For the purposes of the research, the Finite Elements Method (FEM) was used. The Finite Elements Method is a variation method, the basic principle of which is the division of a continuous region into a set of separate sub-regions, the so-called finite elements [36,37]. The detected parameters are then determined at the individual nodal points of these elements. The principle of the method is also the conversion of the partial differential equation into a system of linear algebraic equations for the desired potential values at the nodes of the finite elements. Since this is an iterative method, first, an anticipated solution is selected at the beginning of the calculation, and then the solution to the equations is sought using successive iterations (refinements). The iteration process stops at the moment when a predetermined inaccuracy is reached, which is the difference between the observed temperatures of the given and the previous iteration round at all nodes [38]. When computers are used, it is possible to choose very low values of inaccuracies and for this reason these methods are sometimes incorrectly referred to as “exact”. In the case of manual calculation, it would not be possible to achieve such accuracy due to the time-consuming nature of the calculations.
As part of the research, numerical calculations of the courses of heat variations in the structures were performed and these were then compared with the actual measured data. To be able to perform such comparison, it is necessary to carry out numerical calculations under non-stationary boundary conditions, i.e., under a state corresponding to the actual behavior of exterior and interior temperature boundary conditions, which are under normal circumstances never stationary but change over time [39]. Unlike stationary tasks, the temperature distribution in the design at each calculation step is dependent on the temperature distribution in the structure in the previous step.
In the case of non-stationary problems, according to Fourier’s Second Law, is the physical magnitude, which influences the temperature distribution in the construction under the influence of the variable boundary conditions, called the coefficient of thermal conductivity a. This quantity expresses the rate of balancing of the temperatures in the substances and depends on the coefficient of thermal conductivity λ, the density ρ, and the specific heat capacity of the substance. Therefore, in order to create a computational model for non-stationary heat conduction tasks, it is also necessary to specify the physical properties of the materials in addition to the geometry itself. For non-stationary calculations, it is therefore necessary to define these material characteristics, and variable boundary conditions, as a function of time and also the initial state of temperature distribution in the construction. This fundamentally affects the results of the calculation itself. The initial state can be set by determining the temperature field by means of a stationary calculation with the input of boundary conditions so that the resulting temperature field closes as closely as possible to the actual temperature distribution in the structure at the beginning of the non-stationary simulation.

2.4. Theoretical Analysis of Temperature Curves in Lightweight Exterior Wall Structures

The theoretical analysis included only a selected detail of the external wall with a ventilated air gap. The numerical simulation was performed for a time interval of 48 h with a time step of 600 s. The ANSYS R16.0 program [40] was used for the simulation of the temperature conduction, which is capable of solving non-stationary thermal-technical tasks.
The detail of the construction model was created in accordance with the actual dimensions of the structure composition.
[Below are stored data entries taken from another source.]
CoPaTe2 [No. 160] | r²SCAN+rVV10 | exfoliation energy 19.6 meV/Å^2 | E_exf per atom 80 meV atom⁻¹ | interlayer binding energy for an energetically more favourable stacking 20.4 meV/Å^2
W2MoSe2S4 [No. 187], fluorine at the selenium position | r²SCAN+rVV10 with HSE06 band edges | zero-phonon line (ZPL) for hole capture at q = 0 1.05 eV | Franck–Condon shift for hole capture at charge 0 0.33 eV | mean energy of the phonons coupled to hole capture by a centre of charge 0 25 meV | lower limit on the Huang–Rhys factor for hole capture by a center of charge 0 13.3 | classical hole capture barrier (q = 0) 0.38 eV | emission peak energy for radiative hole capture in charge state 0 0.71 eV
MnMo2F12 [P-1], (001) surface, ending in F over F and F | r²SCAN+U+rVV10 | surface energy per unit area 0.14 J/m^2
C12H12F4O8Zn [P-1], (01-1) surface, ending in half a plane of H over H | r²SCAN+rVV10 | scalar surface stress ½ Tr f (positive if tensile) 0.0 N/m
Calculated properties

Q: What does r2SCAN give for the (01-12) surface of Zr3WRe5 (R-3m, rhombohedral)?
A: The surface energy σ is 2.99 J/m^2.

DFT results

At the r2SCAN+rVV10 level, Ca2RuH6 (Fm-3m) shows a maximum Brillouin figure of merit n⁷p²/(ρv) of 126 10⁻⁹ m² s/kg, an orientation-averaged dn/dp of 7.31 10⁻³ per GPa, a maximum stress-optic coefficient of 2.84 per TPa and a maximum acousto-optical figure of merit n⁶p²/(ρv³) for longitudinal sound waves of 2.01 10⁻¹⁵ s³/kg. According to r2SCAN+rVV10, K2MgMo2O8·2H2O (P-1) has a maximum Brillouin figure of merit n⁷p²/(ρv) of 231 10⁻⁹ m² s/kg, an orientation-averaged dn/dp of 13.88 10⁻³ per GPa, a maximum stress-optic coefficient of 5.71 per TPa and a maximum acousto-optical figure of merit n⁶p²/(ρv³) for longitudinal sound waves of 10.14 10⁻¹⁵ s³/kg. According to r2SCAN+rVV10, Rb2Pt3Se4 (Fmmm) has a maximum Brillouin figure of merit n⁷p²/(ρv) of 2615.3 10⁻⁹ m² s/kg, an orientation-averaged dn/dp of 64.14 10⁻³ per GPa, a maximum stress-optic coefficient of 51.7 per TPa and a maximum acousto-optical figure of merit n⁶p²/(ρv³) for longitudinal sound waves of 546.5 10⁻¹⁵ s³/kg. At the r2SCAN+rVV10 level, LaPSeS3 (I41cd) shows a maximum Brillouin figure of merit n⁷p²/(ρv) of 1162 10⁻⁹ m² s/kg, an orientation-averaged dn/dp of 29.39 10⁻³ per GPa, a maximum stress-optic coefficient of 13.76 per TPa and a maximum acousto-optical figure of merit n⁶p²/(ρv³) for longitudinal sound waves of 40.01 10⁻¹⁵ s³/kg.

Within r²SCAN+rVV10, CsCuZrTeSe$_{2}$ (Cmcm, no. 63) is found to have a ΔH$_{f}$ of -1.20 eV atom⁻¹. Within DFT-PBE, SmTl (I4$_{1}$/amd, no. 141) is found to have a ΔH$_{f}$ of -0.31 eV atom⁻¹. Within DFT-HSE06, Cu2InAlS4 (I-42m) is found to have a ΔH$_{f}$ of -0.81 eV atom⁻¹. Ta2OsIrSi2 (Pmn21) was studied in DFT-PBE, where its ΔH$_{f}$ equals -0.68 eV atom⁻¹. Within DFT-r2SCAN, Mg$_{3}$Ag$_{8}$Ga$_{5}$ (Pm$\bar{3}$m, no. 221) is found to have a ΔH$_{f}$ of -0.05 eV atom⁻¹. Within DFT-r2SCAN, YCoSi$_{3}$ (Cmcm, no. 63) is found to have a ΔH$_{f}$ of -0.56 eV atom⁻¹. Within DFT-r2SCAN, Gd$_{2}$Rh$_{3}$Ir (R$\bar{3}$m, no. 166) is found to have a ΔH$_{f}$ of -0.76 eV atom⁻¹. Eu3Ga2 (C2/c) was studied in DFT-r2SCAN, where its ΔH$_{f}$ equals -0.47 eV atom⁻¹. Within DFT-r2SCAN, SrCa$_{2}$SnS$_{4}$ (Pmn2$_{1}$, no. 31) is found to have a ΔH$_{f}$ of -1.93 eV atom⁻¹. barium titanium selenide (BaTiSe$_{3}$) (P6$_{3}$mc, no. 186) was studied in DFT-r2SCAN, where its ΔH$_{f}$ equals -1.75 eV atom⁻¹. CoHf(BO$_{3}$)$_{2}$ (R$\bar{3}$, no. 148) was studied in r²SCAN+U, where its ΔH$_{f}$ equals -2.77 eV atom⁻¹. LuFe2Si2 (I4/mmm) was studied in DFT-r2SCAN, where its ΔH$_{f}$ equals -0.56 eV atom⁻¹. Within DFT-r2SCAN, LiNbB$_{4}$ (P6/mmm, no. 191) is found to have a ΔH$_{f}$ of -0.52 eV atom⁻¹. Within DFT-PBE, GeAs$_{2}$O$_{4}$F$_{2}$ (C2/c, no. 15) is found to have a ΔH$_{f}$ of -1.62 eV atom⁻¹. Within DFT-r2SCAN, Li$_{2}$PtPb (R3m, no. 160) is found to have a ΔH$_{f}$ of -0.45 eV atom⁻¹. Within DFT-PBEsol, trilithium niobate (Li$_{3}$NbO$_{4}$) (P6$_{3}$mc, no. 186) is found to have a ΔH$_{f}$ of -2.45 eV atom⁻¹. NaAuCO$_{3}$ (I4/mcm, no. 140) was studied in DFT-r2SCAN, where its ΔH$_{f}$ equals -1.26 eV atom⁻¹. K$_{2}$Ti$_{6}$O$_{12}$Se (C2/m, no. 12) was studied in r²SCAN+rVV10, where its ΔH$_{f}$ equals -3.08 eV atom⁻¹. YNiAlSi (Cmc2$_{1}$, no. 36) was studied in DFT-r2SCAN, where its ΔH$_{f}$ equals -0.72 eV atom⁻¹. Within DFT-r2SCAN, CaPb (P4/mmm, no. 123) is found to have a ΔH$_{f}$ of -0.66 eV atom⁻¹. Experiment gives CaPb (P4/mmm) a formation enthalpy of -119.7 kJ/mol. Within DFT-r2SCAN, HgMn(SCN)$_{4}$ (I$\bar{4}$, no. 82) is found to have a ΔH$_{f}$ of 0.05 eV atom⁻¹. Within DFT-r2SCAN, LuHf$_{2}$TaO$_{8}$ (Fmm2, no. 42) is found to have a ΔH$_{f}$ of -3.62 eV atom⁻¹. NbSeBr (C2/m, no. 12) was studied in DFT-r2SCAN, where its ΔH$_{f}$ equals -1.07 eV atom⁻¹. Y$_{3}$Mg$_{2}$CoSi$_{3}$ (Amm2, no. 38) was studied in DFT-r2SCAN, where its ΔH$_{f}$ equals -0.61 eV atom⁻¹.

Individual materials were assigned thermal-technical properties declared by the manufacturer of the building materials used; for the purposes of simulation, these declared properties were adjusted to the so-called calculated values, which took into account the degree of moisture absorption of materials. After creating the model, it was necessary to define the boundary conditions. Boundary conditions used were those of Newton’s type II, which are defined by the temperature of the ambient air on the inside and outside of the structure and the heat transfer coefficient on the inside and outside of the structure. The indoor and outdoor air temperature was entered as a non-stationary boundary condition. These values were determined by experimental measurements. The heat transfer coefficients on the inside and outside of the structure were chosen as stationary according to ČSN 73 0540-3 [41], which may lead to a certain calculation error, as it is a variable. The calculation thus does not take into account the effect of air temperature and its flow at the surface of the structure on the outside and inside on the thermal resistance during heat transfer. The temperature distribution in the structure, which corresponds to the temperature field determined on the basis of the average boundary conditions of the previous 48 h was chosen as the initial state of the simulation.

3. Results

3.1. Temperature Measurements Inside the Structures and Their Comparison with Numerical Simulation

As already mentioned, a numerical simulation of the temperature fields was performed for a characteristic section of the external wall with a ventilated air gap. The result of the numerical simulation is the distribution of temperatures in the structure under loading by the actual temperatures of the indoor and outdoor environment obtained by experimental measurements. Graphical outputs of temperature fields are shown in Figure 6. These figures illustrate the change in temperature distribution in the evaluated detail during the simulation.
Based on the results of numerical simulations, a comparison of actually measured temperatures within the composition of the external wall structure and the results of numerical simulations of temperature fields using non-stationary boundary conditions was performed. This comparison was made for both the location of the thermal bridge and for the axis between the thermal bridges. The average differences of resulting temperatures based on experimental measurements and numerical simulation of five positions in the evaluated details are then shown in Table 2. The results are given as the average for the first 24 h of simulation, followed by the average for the subsequent 24 h of simulation and finally by the average for the entire simulation time, i.e., 48 h. When comparing the results, it is also necessary to take into account the accuracy of measuring devices and to this end the measurement deviations are given in Section 2.2, when these measured data were entered as external and internal boundary conditions and then the measured data inside structures again compared with simulation results. Larger differences between the measured and calculated values were found at the site of the thermal bridge, the result of which is related to the deformation of the temperature field at the thermal bridge site. The established smallest temperature difference of 0.3 °C and the highest temperature difference of 1.3 °C can be considered as very good results. Larger temperature differences were found closer to the outside of the structure, which correspond to the actual effects acting on the structure from the outside, such as sunlight, air flow, etc. These effects were not included in the numerical simulation, only outdoor temperature was used as a marginal outside condition. However, choosing a structure with a ventilated facade should eliminate these effects. A graphical display of the course of the temperature variations was created for greater clarity; see Figure 7 and Figure 8.
Figure 7 and Figure 8 show the results of measurements and numerical simulations over 48 h. The results show a difference between the experimental and theoretically determined temperatures in the given cross-sections of the structure. It is clear from the figures that the simulation did not take into account the effect of solar radiation, when significantly higher temperatures were experimentally found in the afternoon in position 5, i.e., in the position on the outside of the structure (in this case in front of the ventilated air gap). This phenomenon also manifested itself in position 4 in the experimentally obtained data, but with a certain time response, when the measured temperatures rose slightly in contrast to the calculated temperatures. In other positions, this phenomenon is no longer apparent.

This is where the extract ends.